Everybody agrees that everything indicates that insurance companies love climate change

Saturday evening a fierce thunderstorm moved through Belgium. Locally it was very strong, especially the coastal areas were hit. A lot of damage was done by wind shear, heavy rain and lightning to properties. Fortunately the area were I live was hardly affected. Winter storms in Belgium are quite rare, but from time to time they do happen and they can do quite some damage.

My guess was that soon someone, somewhere will surely attribute this to climate change. I didn’t had to wait for long. Reading the newspaper “Het Nieuwsblad” I read what Wauthier Robyns of the insurance umbrella organisation Assuralia said (my emphasis)

Robyns says the insurance companies increasingly have to take into account extreme weather events such as this weekend. “Because everyone agrees that gradual climate change lead to more storms, and in any case to more rainfall,” he says. Everything indicates that we will face this type of storm more often in the future.

Quite dramatic, but completely devoid of observational evidence.
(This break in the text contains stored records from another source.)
{"compound": "Ba₂Mg₂Sc₃ZnFe", "space_group": "#129", "method": "ML-r2SCAN meta-GGA", "lowest plasmon excitation energy [eV]": 10}
{"compound": "Ca₂MgN₂", "space_group": "#14", "method": "ML-r2SCAN shifted to the HSE06 gap", "refractive-index anisotropy at 589 nm": 0.09}
{"compound": "Y₃Al₁₄AgPd₃", "space_group": "#99", "method": "ML-r2SCAN meta-GGA", "lowest bare plasma energy over all polarisations [eV]": 2.5}
{"compound": "LaRh₃O₆", "space_group": "#12", "method": "ML-r2SCAN shifted to the HSE06 gap", "refractive-index anisotropy at 589 nm": 0.25}
{"compound": "Y₉Cr₅In₁₅Pt₁₀Br₆", "space_group": "#8", "method": "ML-r2SCAN meta-GGA", "maximum spin moment within an atomic sphere [Bohr magnetons]": 3.4}
{"compound": "SrFeTa6", "space_group": "P4/mmm", "method": "ML-r2SCAN meta-GGA", "wavelength of the reflectance dip [nm]": 475}
{"compound": "CsK₂MnO₂", "space_group": "#139", "method": "ML-r2SCAN meta-GGA", "log-log slope of magnetic moment versus volume": 0.1}
{"compound": "K₂C₃O₃N₃H", "space_group": "#63", "method": "ML-r2SCAN meta-GGA", "energy spacing of the two uppermost valence bands [eV]": 0.00}
{"compound": "Rb₂Na₂OsO₆", "space_group": "#12", "method": "ML-HSE06 hybrid DFT", "predicted electronic band gap E_g with SOC included [eV]": 2.5}
{"compound": "MnRu", "space_group": "Amm2", "method": "ML-r2SCAN meta-GGA", "interband part of Im ε(ω) at a photon energy of 1 eV": 51}
{"compound": "CdCo2O4", "space_group": "P21/c", "method": "ML-r2SCAN meta-GGA", "elastic stiffness constant C44 [GPa]": 66}
{"compound": "Ru₄Ga₃Sn", "space_group": "#123", "method": "ML-r2SCAN meta-GGA", "largest frequency gap in the phonon band structure [cm⁻¹]": 0}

I was very surprised to see those “everyone knows” and “everything indicates” statements when no data points in that direction. Luckily the reporter showed both sides:

But weather forecasters Dehenauw and Sabine Hagedoren don’t want to confirm that. “There is no statistical data that proves that thunder storms are now worse than before, or that we now experience more wind shear or whirlwinds than before,” says Dehenauw.

I heard the same from another weatherman, that those severe storms are not on the increase. On the contrary, we were spared in recent years. On average the frequency of those fierce storms is not higher or lower than before.

So what is this insurance guys talking about? They study the risk of extreme events, so he should know if the frequency of storms increases or not, without relying on ad populum arguments. He obviously didn’t look at the data at all and just parroted what he heard from others. It worries me to hear such absolute certainties, in the face of contrary observations, from someone who should know better.